One challenge at PC Labs was reducing the number of results while retaining useful information. Everyone wanted a single number as a result to make their job of evaluating the items being tested easier. But single numbers tend to make results misleading when a lot of variables come into play.

Embedded Benchmarks

Computer benchmarks have been around for ages, and they continue to be useful when they’re used properly. One source for the embedded market is EEMBC, originally known as the Embedded Microprocessor Benchmark Consortium.

EEMBC benchmarks are highly regarded and numerous, allowing people to examine key aspects of a system design. One of the most commonly highlighted benchmarks, the CoreMark, actually generates a single number.

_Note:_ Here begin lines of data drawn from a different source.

* LiFeF4 in Cmmm: r2SCAN+U volume 10.8 Å³ per atom
* K2AgIO6 in Cmmm: DFT (r2SCAN) magnetic moment 0.00 μB per atom
* indium(III) telluride in Cc: mBJ calculated excess of the least direct gap over the band gap in mBJ 0.00 eV
* α-quartz germanium dioxide, no spin: DFT (r2SCAN) density 4.26 g/cm³, cohesive energy 4.95 eV/atom; vs expt.: GeO2 (hexagonal, P3121): density = 4.25 g/cm³ (298 K), cohesive energy = 4.9094 eV per atom (0 K)
* BaMn2P2 in I4/mmm: r2SCAN+rVV10 calculated band gap 0.40 eV
* AgVP2Se6 in P1: r2SCAN+rVV10 formation energy -0.38 eV per atom
* FeScSbO6 in P-31c: DFT (PBE) formation energy -1.88 eV per atom
* selenium in R-3: r2SCAN+D3 volume 27.4 Å³ per atom; vs expt.: volume = 27.51 Å³/atom (diffraction)
* KCuAu2S2 in P2/c: DFT (r2SCAN) magnetic moment 0.00 μB per atom
* CaTiVO5 in Pmn2_1: DFT (r2SCAN) magnetic moment 0.00 μB per atom
* MgNiGa2 in Cmcm: DFT (r2SCAN) volume 15.2 Å³ per atom
* NbVF6 in Fm-3m: DFT (r2SCAN) calculated least direct gap 0.57 eV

one palladium atom on an unsupported 1T-ZrS2 monolayer with two sulfur vacancies, one on each side, at the closest possible distance, transition-state structure for through-plane migration across the sheet; r2SCAN+rVV10 (remark: the spin state depends on the k-mesh); Hirshfeld moment of Pd 0.02 μB; net spin moment 0 μB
Simulation summary

compound	symmetry	case	functional	remark	result
As3PTe6	Pm	-	r²SCAN+D3(BJ)	-	lowest zone-centre optic mode frequency (negative when imaginary) 42.79 cm⁻¹
S	P3$_{2}$21, no. 154	-	PET-OMat-S+D3(BJ) (machine-learned potential)	doubtful: it relaxed to a cell whose proportions differ from the given one's by over 8%	lowest zone-centre optic mode frequency (negative when imaginary) 34.06 cm⁻¹
TiCo2Ga	Fm-3m	+1.5% biaxial strain in the (001) plane	DFT-PBEsol	-	lowest zone-centre optic mode frequency (negative when imaginary) 208.1 cm⁻¹
Ta2NbTiS8	Pmm2	-	r²SCAN+D3(BJ)	-	lowest zone-centre optic mode frequency (negative when imaginary) 23.29 cm⁻¹
GaCl$_{2}$I	P$\bar{1}$, no. 2	at 0.5 GPa	r²SCAN+D3(BJ)	-	lowest zone-centre optic mode frequency (negative when imaginary) 39.11 cm⁻¹
BiAsTe	C2/m, no. 12	at 1 GPa	rVV10	-	lowest zone-centre optic mode frequency (negative when imaginary) -37.00 cm⁻¹
La2AsO2	I4/mmm	on the lattice of Y2AsO2	SevenNet-l3i5 (machine-learned potential)	-	lowest zone-centre optic mode frequency (negative when imaginary) 105.0 cm⁻¹
Lu$_{3}$C	Immm, no. 71	-	DFT-r2SCAN	-	lowest zone-centre optic mode frequency (negative when imaginary) 90.62 cm⁻¹
ordered ZrGa$_{0.5}$Al$_{1.5}$	R$\bar{3}$m, no. 166	-	DFT-PBEsol	-	lowest zone-centre optic mode frequency (negative when imaginary) 113.5 cm⁻¹
Zr$_{3}$CuAu$_{2}$Ga$_{3}$Sn$_{3}$	P$\bar{1}$, no. 2	-3% biaxial strain in the (010) plane	DFT-r2SCAN	-	lowest zone-centre optic mode frequency (negative when imaginary) 38.86 cm⁻¹
LaP$_{2}$O$_{4}$I	P4/mmm, no. 123	-	DFT-r2SCAN	-	lowest zone-centre optic mode frequency (negative when imaginary) -525.4 cm⁻¹
Ir5RhSi4	C2/m	+1.2% biaxial strain in the (001) plane	DFT-PBEsol	-	lowest zone-centre optic mode frequency (negative when imaginary) 78.74 cm⁻¹
YNi4Al	Cmmm	-	DFT-PBEsol	-	lowest zone-centre optic mode frequency (negative when imaginary) 116.3 cm⁻¹
Cs$_{5}$H$_{4}$F	C2/m, no. 12	-	DFT-r2SCAN	-	lowest zone-centre optic mode frequency (negative when imaginary) 33.64 cm⁻¹
ordered Hf$_{0.5}$Zr$_{0.5}$S$_{2}$	P2/m, no. 10	-3% uniaxial strain along [010], other dimensions held	SevenNet-0+D3(BJ) (machine-learned potential)	-	lowest zone-centre optic mode frequency (negative when imaginary) 30.01 cm⁻¹
ordered MgSe$_{0.75}$Te$_{0.25}$	Cm, no. 8	+1% uniaxial strain along [010], other dimensions held	DFT-PBEsol	-	lowest zone-centre optic mode frequency (negative when imaginary) 46.32 cm⁻¹; one-third of the trace of the high-frequency dielectric tensor 5.007; n$_{avg}$ (long-wavelength limit, mean over directions) 2.238
YAsV$_{2}$O$_{8}$	I$\bar{4}$m2, no. 119	-	r²SCAN+D3(BJ)-ATM	-	lowest zone-centre optic mode frequency (negative when imaginary) -243.0 cm⁻¹; one-third of the trace of the high-frequency dielectric tensor 5.508; n$_{avg}$ (long-wavelength limit, mean over directions) 2.347; linear birefringence (e-ray index minus o-ray index) 0.300
NiGeO$_{3}$	R3c, no. 161	on the lattice of NiSnO3	DFT-PBEsol	-	lowest zone-centre optic mode frequency (negative when imaginary) 136.3 cm⁻¹
TlCdRhCl$_{6}$	P312, no. 149	-0.5% biaxial strain in the (10-10) plane	DFT-HSE06	-	lowest zone-centre optic mode frequency (negative when imaginary) 30.71 cm⁻¹
ilmenite-type ZnTiO$_{3}$	R$\bar{3}$, no. 148	-	SevenNet-0 (machine-learned potential)	-	lowest zone-centre optic mode frequency (negative when imaginary) 121.0 cm⁻¹
In$_{6}$GaP$_{4}$As$_{3}$	R3m, no. 160	-	PET-OMat-S (machine-learned potential)	-	lowest zone-centre optic mode frequency (negative when imaginary) 27.00 cm⁻¹
HfRuRhGa	F$\bar{4}$3m, no. 216	+3% biaxial strain in the (001) plane	DFT-HSE06	-	lowest zone-centre optic mode frequency (negative when imaginary) 155.4 cm⁻¹
TaPd2	Immm	-1.5% uniaxial strain along [001]	DFT-HSE06	-	lowest zone-centre optic mode frequency (negative when imaginary) 121.3 cm⁻¹
ZrPd$_{2}$O$_{6}$	P$\bar{3}$1m, no. 162	+1% uniaxial strain along [1-100], other dimensions held	DFT-PBEsol	-	lowest zone-centre optic mode frequency (negative when imaginary) 191.6 cm⁻¹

It’s designed for single-core processors and written in C, enabling it to be relatively portable.

CoreMark does a good job of generating comparable results when comparing two microcontrollers with the same architecture using the same compiler. Change compilers or architectures, and the comparisons become more tenuous. Of course, this doesn’t stop marketing departments from touting better CoreMark values.

Unfortunately, even the simple CoreMark tests the architecture, compiler, and a particular instance of the chip. I would consider differences of an order of magnitude important, but smaller fractions could easily be due to other factors. Still, using benchmark and survey results with care and understanding can be very useful. Likewise, the plethora of benchmarks from EEMBC can be very useful.

If you want more complex benchmarks than EEMBC’s, try Android AndEBench and the GrinderBench for Java, which are two examples of system-oriented tests. Then there are processor-oriented benchmarks like the FPBench for floating point and DENBench for digital entertainment products. There is even a power usage benchmark, EnergyBench. Still, EEMBC’s benchmarks provide consistency and lots of results.

The challenge is deciding what numbers are going to be worthwhile for you in addition to knowing what will be relevant. Unless you’re generating your own benchmarks, you will likely need to compromise on both the tests and the results.

My wife and I are empty nesters. We went through a Toyota and Honda van when the kids were at home, but we didn’t even consider buying another one when we were downsizing. An electric car may be in our future, but that will be a few years from now. We tend to drive our cars until they don’t run anymore, and the Civic and Prius have a long life ahead of them.

Benchmarks and surveys aren’t always about the answers. Sometimes they’re about asking the right questions.